Super Bomberman Collection is a party battle game compilation bringing together seven titles across twelve versions, spanning Japanese, US and European releases. The series follows Bomberman through escalating conflicts against power-hungry tyrants, revived villains and interdimensional invaders. Among the most notable inclusions are Super Bomberman 4 and 5, both previously unreleased outside Japan and now available with English localised versions for the first time.

The collection traces the arc of the franchise from its foundations to its Super Nintendo era peak. The original Bomberman, the commemorative work that laid the foundation for the series, challenges players to conquer all 50 stages. Bomberman II follows as the sequel that implemented versus play. From there the Super Bomberman entries build outward in scope. The first pits Bomberman against Carat Diamond, an evil power-hungry tyrant, and scientist Dr. Mook alongside their robot army. Super Bomberman 2 opens with Bomberman captured by the Bomber Quintet, a vicious group he must confront for the sake of Earth's peace. Super Bomberman 3 sees the evil Professor Bagura revive that same defeated Quintet and begin a march towards cosmic conquest. Super Bomberman 4 sends Bomberman hurtling through different eras by the Four Bomber Kings, while Super Bomberman 5 introduces Terrorin, a mysterious man calling himself the Emperor of another world who frees eight Vicious Bombers from prison to serve as his subordinates.
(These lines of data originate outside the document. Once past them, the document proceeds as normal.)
First-principles data

At the GGA-PBEsol level, rhombohedral B4C3 (R-3m, #166) shows a volume per atom of 6.3 Å³ per atom.
According to GGA-PBEsol, RhO2 (P42/mnm) (-4.5% biaxial strain in the (110) plane) has a volume per atom of 9.6 Å³ per atom.
According to r2SCAN meta-GGA, ZrWSi2 (P-6m2) has a volume per atom of 17.3 Å³ per atom.
At the DFT-LDA level, tetragonal NaMgAs (P4/nmm, #129) (+2% isotropic strain within the (001) plane) shows a volume per atom of 22.4 Å³ per atom. As measured, unstrained NaMgAs (P4/nmm) has a volume of 23.18 Å³/atom (diffraction).
At the revPBE level, L12 ZrIr3 shows a volume per atom of 15.9 Å³ per atom. In experiments on ZrIr3 (Pm-3m), the volume is 15.33 Å³/atom (diffraction).
According to GGA-PBEsol, RbN3 (P4/mmm) (+1.5% biaxial strain in the (100) plane) has a volume per atom of 19.6 Å³ per atom.
At the GGA-PBEsol level, trigonal SnSi3 (P3m1, #156) (-1.6% isotropic strain within the (0001) plane) shows a volume per atom of 22.7 Å³ per atom.
At the PET-OMAD-S (machine-learned potential) level, B1 lead(II) selenide shows a volume per atom of 28.4 Å³ per atom. When it is measured, the volume is 28.45 Å³/atom (120 K, diffraction).
At the DFT-LDA level, fcc lithium metal shows a volume per atom of 19.1 Å³ per atom. As measured, it has a volume of 21.35 Å³/atom (diffraction).
According to GGA-PBEsol, tetragonal In2GaAlAs4 (P-42m, #111) has a volume per atom of 25.4 Å³ per atom.
At the r2SCAN meta-GGA level, rock-salt scandium arsenide (Fm-3m, #225) shows a volume per atom of 20.6 Å³ per atom. In experiments on it, the volume is 20.39 Å³/atom (diffraction).
At the revPBE level, trigonal NbWCN (P3m1, #156) shows a volume per atom of 10.9 Å³ per atom.
According to optB88-vdW, hexagonal Hf3ZrN4 (P-6m2, #187) has a volume per atom of 11.8 Å³ per atom.
According to GGA-PBEsol, tetragonal NbMo2 (I4/mmm, #139) has a volume per atom of 16.0 Å³ per atom.
According to PET-OMAD-S (machine-learned potential), ε-titanium dihydride (pressurized to 12 GPa) has a volume per atom of 6.5 Å³ per atom. When TiH2 (I4/mmm) at ambient pressure is measured, the volume is 7.25 Å³/atom (diffraction).
At the r2SCAN meta-GGA level, KCaF3 (Pm-3m) shows a volume per atom of 17.3 Å³ per atom.
At the GGA-PBEsol level, rhombohedral ScAlN2 (R3m, #160) (uniaxial [1-100] strain of +0.5%) shows a volume per atom of 12.4 Å³ per atom.
According to PET-OMat-S (machine-learned potential), Al (Fm-3m) (at 12 GPa) has a volume per atom of 14.6 Å³ per atom. Measurements on Al (Fm-3m) at ambient pressure find a volume of 16.60 Å³/atom (diffraction).
At the r2SCAN meta-GGA level, B2 RuTi shows a volume per atom of 14.4 Å³ per atom. Experiment gives it a volume of 14.42 Å³/atom (diffraction).
At the PET-MAD-S 1.6 (machine-learned potential) level, bcc indium shows a volume per atom of 26.4 Å³ per atom. Experiment gives In (I4/mmm) a volume of 25.49 Å³/atom (diffraction).
At the r2SCAN+rVV10 level, rock-salt AgBr (Fm-3m) shows a volume per atom of 23.6 Å³ per atom. In experiments on it, the volume is 24.04 Å³/atom (diffraction).
According to GGA-PBEsol, cubic cesium hexachloroplumbate(IV) (Cs2PbCl6) (Fm-3m, #225) (-2.4% isotropic strain within the (001) plane) has a volume per atom of 30.6 Å³ per atom. Experimentally, unstrained Cs2PbCl6 (Fm-3m) has a volume of 31.39 Å³/atom (diffraction).
At the DFT-LDA level, NiAs-type nickel antimonide (uniaxial [0001] strain of -1.5%) shows a volume per atom of 16.2 Å³ per atom. When unstrained NiSb (P63/mmc) is measured, the volume is 17.28 Å³/atom (diffraction).
According to GGA-PBEsol, trigonal PtRh (P-3m1, #164) has a volume per atom of 14.4 Å³ per atom.
At the PET-MAD-S 1.6+D3(BJ) (machine-learned potential) level, 2H-SnS2 (P-3m1) (at 0.5 GPa) shows a volume per atom of 22.5 Å³ per atom.
According to GGA-PBEsol, α′-Ag3In (Pm-3m, #221) has a volume per atom of 17.7 Å³ per atom. Experiment gives it a volume of 17.79 Å³/atom (diffraction).
According to GGA-PBE, zinc-blende aluminium phosphide (F-43m, #216) (+3% isotropic strain within the (001) plane) has a volume per atom of 21.5 Å³ per atom.
According to GGA-PBE, B3 zinc(II) oxide has a volume per atom of 12.3 Å³ per atom. As measured, ZnO (P63mc) has a volume of 11.90 Å³/atom (293 K, diffraction).
According to PET-OMAD-S (machine-learned potential), InGa3P4 (P-4m2) has a volume per atom of 21.4 Å³ per atom.
At the GGA-PBE level, orthorhombic cadmium sulphide (CdS) (Cmc2_1, #36) shows a volume per atom of 26.3 Å³ per atom. In experiments on CdS (F-43m), the volume is 24.81 Å³/atom (diffraction).
According to PET-OMat-S (machine-learned potential), GaAlPSb (Pmm2) (-3.6% uniaxial strain along [010]) has a volume per atom of 24.7 Å³ per atom.
According to PET-OMat-S (machine-learned potential), MgO (Fm-3m) (-1% biaxial strain in the (110) plane) has a volume per atom of 9.5 Å³ per atom. Experiment gives unstrained MgO (Fm-3m) a volume of 9.35 Å³/atom (300 K, diffraction).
Calculated properties

With HSE12, we obtain for 4Hc-TaSe$_2$ (P6$_3$mc) a density of states within about 0.4 eV of the Fermi level of 0.514 states/eV per atom.
With WC, we obtain for SrCo$_2$Ga$_3$ (Cmcm) a density of states within about 0.4 eV of the Fermi level of 0.736 states/eV per atom.
Calculations on lead substituting for tin (Pb_Sn) in trigonal HfSnTe4 (P3m1, trigonal) (1/4 substitution) with v2-sregTM yield a density of states within about 0.4 eV of the Fermi level of 0.356 states/eV per atom.
With OFR2, we obtain for CoPt$_2$ (P-62m) a density of states within about 0.4 eV of the Fermi level of 1.088 states/eV per atom, a spin polarisation near the Fermi level of -53.62 % and a largest spin moment on one atom of 2.100 μB.
With PBEsol, we obtain for a Sc dopant on an Y site in SrYIr$_4$ (F-43m) (1 in 4) a density of states within about 0.4 eV of the Fermi level of 0.772 states/eV per atom.
With LDA, we obtain for CoPdHf$_3$Si$_4$ (Cm) a density of states within about 0.4 eV of the Fermi level of 0.484 states/eV per atom.
Calculations on a vanadium dopant on a Nb site (4-fold site) in Nb$_2$W$_2$S$_5$Te$_3$ (Pm) (1 in 4) with rVV10 yield a density of states within about 0.4 eV of the Fermi level of 0.394 states/eV per atom, a spin polarisation near the Fermi level of -9.16 %, a net spin moment of the cell of 2.213 μB and a largest spin moment on one atom of 1.160 μB.
Calculations on Nb$_2$VCN$_2$ (Pm) with HSE06 yield a density of states within about 0.4 eV of the Fermi level of 0.368 states/eV per atom.
Calculations on a Pb dopant on a Mg site in Mg$_3$Y$_3$Au$_2$Al (P31m) (1 in 9) with PBEsol yield a density of states within about 0.4 eV of the Fermi level of 0.539 states/eV per atom.
Calculations on YPt$_2$Al$_3$ (P-3m1) with optB88-vdW (remark: doubtful) yield a density of states within about 0.4 eV of the Fermi level of 0.387 states/eV per atom.
Calculations on SnGe$_3$Si (Cm) with HISS yield a density of states within about 0.4 eV of the Fermi level of 0.015 states/eV per atom.
Calculations on a neutral missing Y atom (3-fold site) in Y$_3$N$_2$ (R-3m) (35-atom cell) with HSE12s yield a density of states within about 0.4 eV of the Fermi level of 0.466 states/eV per atom.
Calculations on Hf$_4$GaGeC$_2$ (P-6m2) with r²SCAN+SOC yield a density of states within about 0.4 eV of the Fermi level of 0.304 states/eV per atom.
With HSE06, we obtain for a neutral As-on-N antisite (site 2 of 3) in Ga2NAs (Pm) (24-atom cell) a density of states within about 0.4 eV of the Fermi level of 0.045 states/eV per atom.
Calculations on a neutral missing Au atom in CaAu$_2$Si$_2$ (I4/mmm) (25-atom cell) with r²SCAN+SOC yield a density of states within about 0.4 eV of the Fermi level of 0.302 states/eV per atom.
Calculations on a Zr dopant on an Ir site in IrSn$_2$ (Fm-3m) (1 in 8) with r²SCAN+SOC yield a density of states within about 0.4 eV of the Fermi level of 0.415 states/eV per atom.
With TPSS, we obtain for a neutral Ga-on-Pt antisite defect in BaPtGa$_3$ (I4mm) (25-atom cell) a density of states within about 0.4 eV of the Fermi level of 0.474 states/eV per atom.
Calculations on a Mo dopant on a Hf site (13-fold site) in Hf$_6$CoGa$_2$ (P-62m) (16.7% Mo) with optPBE-vdW yield a density of states within about 0.4 eV of the Fermi level of 0.963 states/eV per atom.
Calculations on a Sc dopant on a Zr site (15-fold site) in Zr$_3$AlN (Cmcm) (1 in 18) with SOGGA yield a density of states within about 0.4 eV of the Fermi level of 0.617 states/eV per atom.
With HISS, we obtain for a neutral Sr-on-Ba antisite defect in BaSr$_2$Ca$_4$ (P3m1) (28-atom cell) a density of states within about 0.4 eV of the Fermi level of 0.993 states/eV per atom.
Calculations on a neutral missing Cu atom (4-fold site) in hexagonal CuS (36-atom cell) with WC yield a density of states within about 0.4 eV of the Fermi level of 0.378 states/eV per atom.
Calculations on CaLaZnIn (F-43m) with mTASK yield a density of states within about 0.4 eV of the Fermi level of 0.416 states/eV per atom.
With BEEF-vdW, we obtain for Ir substituting for Pt in Zr2PtSi2 (P4/mbm) (1 in 6) a density of states within about 0.4 eV of the Fermi level of 0.455 states/eV per atom.
Calculations on a neutral missing Zr atom in LaZrGe (I4/mmm) (30-atom cell) with PBEsol yield a density of states within about 0.4 eV of the Fermi level of 1.132 states/eV per atom.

Beyond the campaigns themselves the collection adds a Boss Rush mode where players battle bosses from each game consecutively in a time attack. Support functions include save and load at any point during gameplay, a rewind function for retrying difficult moments and screen filtering to adjust resolution or apply visual settings. BOMB Radio lets players listen to original soundtracks from each title and build custom playlists, while the Gallery houses over 200 items of artwork and development materials.

Seven games spanning the full history of Bomberman, from single-screen mazes to interdimensional warfare, now sit in one package with the tools to make decades-old design feel immediate again.